Azerbaijani and Armenian foreign ministers agreed to expedite negotiation talks in a meeting in Washington, the U.S. State Department said Tuesday
"The foreign ministers agreed to expedite their negotiations," State Department spokesman Ned Price said of Monday's talks between Armenian Foreign Minister Ararat Mirzoyan and Azerbaijani Foreign Minister Jeyhun Bayramov.
"Yesterday was positive in that the two sides met, they surfaced many of their areas of disagreement, at the end of the day they were able to agree on a joint statement.
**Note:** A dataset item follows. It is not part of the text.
{"compound": "amorphous SiO₂ with 4.1 OH/nm²", "system": "reaction O-H* + GaCl3 → O-GaCl2* + HCl, 1.45 nm² cell", "method": "HSE06-D3(BJ)//r2SCAN+rVV10", "remark": "r2SCAN+rVV10 missed its lab check on barriers; one patch of a glass that a learned potential made; the reference surface relaxed to a lower form; the slab has a lower form", "transition-state energy (relative to the separated reactants) [eV]": -0.46}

They were able to agree to continue meeting, engaging in direct dialogue and diplomacy in the weeks that follow."
The conflict between Armenia and Azerbaijan is linked to decades-old hostilities over control of the Nagorno-Karabakh region, internationally recognized as part of Azerbaijan but until 2020 largely controlled by the majority ethnic Armenian population.
In September, at least 286 people were killed on both sides before a U.S.-brokered truce ended the worst clashes since 2020 when simmering tensions escalated into all-out war.
It claimed more than 6,500 lives in six weeks before a Russian-brokered cease-fire saw Armenia cede swathes of territory it had controlled for decades.
Last month, Azerbaijani, Armenian and Russian leaders agreed on a joint statement to continue to work on the normalization of ties between Baku and Yerevan, following a trilateral summit in the Russian resort town of Sochi.
With Moscow increasingly isolated on the world stage following its February offensive on Ukraine, the U.S. and the EU have taken a leading role in mediating the Armenia-Azerbaijan peace talks.
EU chief Charles Michel and French President Emmanuel Macron hosted talks between Pashinian and Aliyev in Brussels in August.
Following a slew of diplomatic efforts from Brussels and Washington, Armenian and Azerbaijani foreign ministers met on Oct. 3 in Geneva to begin drafting the text of a future peace treaty.
Russia and EU leaders have traded criticism of their respective mediation efforts in the Karabakh conflict, with Moscow and Paris, in particular, exchanging jabs this month.
Putin recently dismissed a comment by Macron who said that Moscow was "destabilizing" a peace process between the two countries.
Moscow has traditionally acted as a middleman between the two countries, which were both part of the Soviet Union.